** TASK GOAL **
In the data below, how many lines contain the string "geometry"? Give only the figure.

** SUPPLIED MATERIAL **
╭──
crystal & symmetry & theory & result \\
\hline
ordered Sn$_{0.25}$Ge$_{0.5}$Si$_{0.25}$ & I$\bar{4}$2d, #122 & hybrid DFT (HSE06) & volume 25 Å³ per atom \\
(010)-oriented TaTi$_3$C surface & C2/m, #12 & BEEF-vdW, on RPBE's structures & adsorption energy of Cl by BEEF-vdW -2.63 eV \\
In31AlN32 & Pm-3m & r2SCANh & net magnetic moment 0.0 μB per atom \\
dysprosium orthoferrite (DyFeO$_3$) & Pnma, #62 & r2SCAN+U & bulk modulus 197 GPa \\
╰──
╭──
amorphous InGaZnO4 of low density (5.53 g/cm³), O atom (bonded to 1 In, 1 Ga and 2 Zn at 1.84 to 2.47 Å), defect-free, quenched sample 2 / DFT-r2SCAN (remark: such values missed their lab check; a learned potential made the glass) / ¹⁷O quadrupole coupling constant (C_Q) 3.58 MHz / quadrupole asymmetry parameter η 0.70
╰──
╭──
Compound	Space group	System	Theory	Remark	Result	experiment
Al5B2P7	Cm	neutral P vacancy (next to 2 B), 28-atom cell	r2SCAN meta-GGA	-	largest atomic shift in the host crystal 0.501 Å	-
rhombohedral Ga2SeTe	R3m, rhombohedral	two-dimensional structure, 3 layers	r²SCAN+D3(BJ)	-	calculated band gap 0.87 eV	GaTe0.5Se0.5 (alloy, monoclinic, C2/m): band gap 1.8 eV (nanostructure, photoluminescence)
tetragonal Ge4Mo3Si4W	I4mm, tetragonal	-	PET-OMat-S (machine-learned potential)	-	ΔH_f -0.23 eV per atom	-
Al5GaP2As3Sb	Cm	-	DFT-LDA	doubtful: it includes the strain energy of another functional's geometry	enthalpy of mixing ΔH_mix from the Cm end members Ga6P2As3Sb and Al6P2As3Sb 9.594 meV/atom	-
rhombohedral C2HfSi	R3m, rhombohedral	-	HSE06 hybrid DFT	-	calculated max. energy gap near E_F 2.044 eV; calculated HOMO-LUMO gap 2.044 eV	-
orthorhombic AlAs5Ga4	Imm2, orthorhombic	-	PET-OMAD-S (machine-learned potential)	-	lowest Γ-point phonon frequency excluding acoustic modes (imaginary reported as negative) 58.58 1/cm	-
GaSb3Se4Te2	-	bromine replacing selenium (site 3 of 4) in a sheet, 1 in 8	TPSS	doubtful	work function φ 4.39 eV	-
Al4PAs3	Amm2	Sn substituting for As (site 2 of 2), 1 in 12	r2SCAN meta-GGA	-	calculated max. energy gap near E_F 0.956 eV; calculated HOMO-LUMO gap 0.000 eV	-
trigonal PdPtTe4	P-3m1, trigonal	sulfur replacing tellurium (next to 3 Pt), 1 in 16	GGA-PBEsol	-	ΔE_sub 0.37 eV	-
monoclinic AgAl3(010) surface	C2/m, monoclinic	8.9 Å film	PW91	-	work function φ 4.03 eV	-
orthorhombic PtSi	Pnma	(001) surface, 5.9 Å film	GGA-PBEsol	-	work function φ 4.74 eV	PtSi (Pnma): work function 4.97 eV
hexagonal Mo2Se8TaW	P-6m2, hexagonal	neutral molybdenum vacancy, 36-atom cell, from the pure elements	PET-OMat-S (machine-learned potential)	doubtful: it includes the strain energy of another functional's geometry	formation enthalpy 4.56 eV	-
╰──
** RESULT OF THE EXERCISE **
2